It’s one of the most important decisions you’ll make.  I’ve aided in a number of successful leadership hires.  Organizations can succeed or fail on this.  Here’s how to hire the right leader:

Identify the top needs of your customers and employees

Identify the specific major challenges and opportunities of your organization

Describe in detail the type of leader best able to meet those needs, challenges, and opportunities – recruit and advertise for this type of leader – be open to any candidate who can successfully do these things

Recruit and advertise through the communications channels that reach those types of leaders

Sell the opportunity, organization, and community/customers you serve to attract applicants

If you fail to get the right talent pool, restart the search – don’t settle

Hire character and culture

Test for skills during the interview (real world problem-solving scenario)

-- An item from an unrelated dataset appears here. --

Simulation summary

Calculations on the CdZn₃Se₃Te(11-20) surface (No. 156) (10.3 Å film) with hybrid DFT (HSE06) yield a γ_surf of 0.15 J m-2. With hybrid DFT (HSE06), we obtain for neutral Te on the Fe site in FePTe (No. 14) (36-atom cell) a calculated widest band gap in the vicinity of the Fermi level of 0.649 eV and a calculated energy gap between occupied and unoccupied states of 0.245 eV. With DFT (PBEsol), we obtain for a Te-for-Sb substitution (site 2 of 4) in In₃Ga₂PSb₄ (No. 160) (1 in 16) a substitutional energy of -0.03 eV. Calculations on La₂Cd₃Ga₂ (No. 12) with hybrid DFT (HSE06) yield a calculated VBM–CBM gap of 0.00 eV. Calculations on an In-for-Al substitution (site 5 of 7) in CuAl₃ (No. 164) (2.08% In) with hybrid DFT (HSE06) yield a DOS within ~0.4 eV of E_F of 0.312 states/eV per atom. With HSE12s, we obtain for Sc₃Pd₇ (No. 12) a calculated VBM–CBM gap of 0.00 eV. Calculations on a (11-20) film of potassium hexafluoroplatinate(V) (about 7 Å thick, with H for the outermost F) with DFT (r2SCAN) yield an electron work function of 7.41 eV. With SevenNet-l3i5 (machine-learned potential), we obtain for a neutral Hg monovacancy in CdHgZn₂S₄ (No. 111) (32-atom cell, from the pure elements) a formation enthalpy of 1.94 eV. Calculations on a sheet of As₂S₂Se (No. 14) (1 layer) with HISS yield a calculated VBM–CBM gap of 3.35 eV. Experimentally, bulk As2S2Se (amorphous) has an optical gap of 1.79 eV (298 K, photon energy where absorption coefficient is about 8 cm-1, optical transmission). Calculations on the FeGa₂Al₆(10-10) surface (No. 189) (12.1 Å film) with DFT (LDA) yield a DOS within ~0.2 eV of E_F of 0.412 states/eV per atom, an electron spin polarization in an energy window around E_F of 3.10 % and a largest local spin magnetic moment μ_spin of 0.480 μ_B. Calculations on a Se-for-C substitution in antifluorite magnesium methanide (1 in 16) with AM05 (remark: doubtful: the moment doesn't fit the electron count, so bands are partly filled on this k-mesh) yield a total spin magnetic moment of the cell of 0.815 μ_B and a largest local spin magnetic moment μ_spin of 0.023 μ_B. Calculations on the CaMg₂S₃(010) surface (No. 71) (5.4 Å film) with DFT (LDA) yield a VBM depth below vacuum of 5.56 eV. With DFT (r2SCAN), we obtain for a neutral O interstitial in SrPd2ZnGa (I-4m2) (25-atom cell) a largest atomic shift in the host crystal of 0.141 Å. Calculations on the (110) surface of Y5Cu4Ga (P4/mmm) (4.9 Å film) with hybrid DFT (HSE06) yield a calculated VBM–CBM gap of 0.00 eV. Calculations on a Sb-for-Ge substitution in GaGe₂Bi (No. 122) (1 in 16) with HISS yield a DOS within ~0.4 eV of E_F of 0.163 states/eV per atom. Calculations on the bismuth oxyselenide(100) surface (No. 15) (8.3 Å film) with r2SCAN+D4 yield a VBM depth below vacuum of 4.67 eV. In the lab, Bi2O2Se (I4/mmm) shows an ionisation energy of 5.1 eV (n-type, valence band level). With DFT (LDA), we obtain for an As-for-Te substitution (site 4 of 4) in Pb₇SSe₂Te₄ (No. 1) (1 in 8) a substitutional energy of 0.98 eV. With DFT (r2SCAN), we obtain for Au₃Ag₅In₄ (No. 156) a length of lattice vector a of 3.180 Å and a c-axis length of 26.86 Å. Calculations on the Ga₂GeBi(110) surface (No. 122) (8.5 Å film) with hybrid DFT (HSE06) yield a DOS within ~0.2 eV of E_F of 0.098 states/eV per atom. Calculations on HfZr3SeTe7 (Pm) with DFT (LDA) yield a DOS within ~0.4 eV of E_F of 0.305 states/eV per atom. Calculations on HfWN2 (P-6) with DFT (PBEsol) yield a DOS within ~0.4 eV of E_F of 0.163 states/eV per atom. Calculations on a S-for-I substitution (site 2 of 8) in 8H polytype of cadmium diiodide (No. 156) (1 in 24) with DD-RSH-CAM yield a calculated widest band gap in the vicinity of the Fermi level of 2.037 eV, a calculated energy gap between occupied and unoccupied states of 1.772 eV, a total spin magnetic moment of the cell of 1 μ_B and a largest local spin magnetic moment μ_spin of 0.666 μ_B. Experiment gives undoped CdI2 (phase not stated) a band gap of 3.1 eV (bulk). Calculations on Sc₃C₂Sb (No. 194) with r2SCAN-L yield a DOS within ~0.4 eV of E_F of 0.568 states/eV per atom. Calculations on an In-for-Cd substitution (next to 3 S and 1 Te) in Cd₂Zn₄S₃Te₃ (No. 156) (1 in 8) with DFT (LDA) (remark: doubtful: the moment doesn't fit the electron count, so bands are partly filled on this k-mesh) yield a total spin magnetic moment of the cell of 0.609 μ_B and a largest local spin magnetic moment μ_spin of 0.182 μ_B.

Pay attention to how much they have researched your organization and community

Let everyone meet and interact with the final candidates (employees, customers) – listen to their feedback

Make internal candidates compete – if the internal candidate prevails, they will be validated by the competition – if they do not, it means you ended up with a superior candidate – if the organization is already very successful, then an internal candidate could prevail – if it is failing, it’s impossible to see an internal candidate as the right choice

Resist the temptation to rush or short circuit the search – hire who you truly need as opposed to hiring the familiar or your friend – it needs to be a real and professional search not a show or you’ll hurt the person you hire.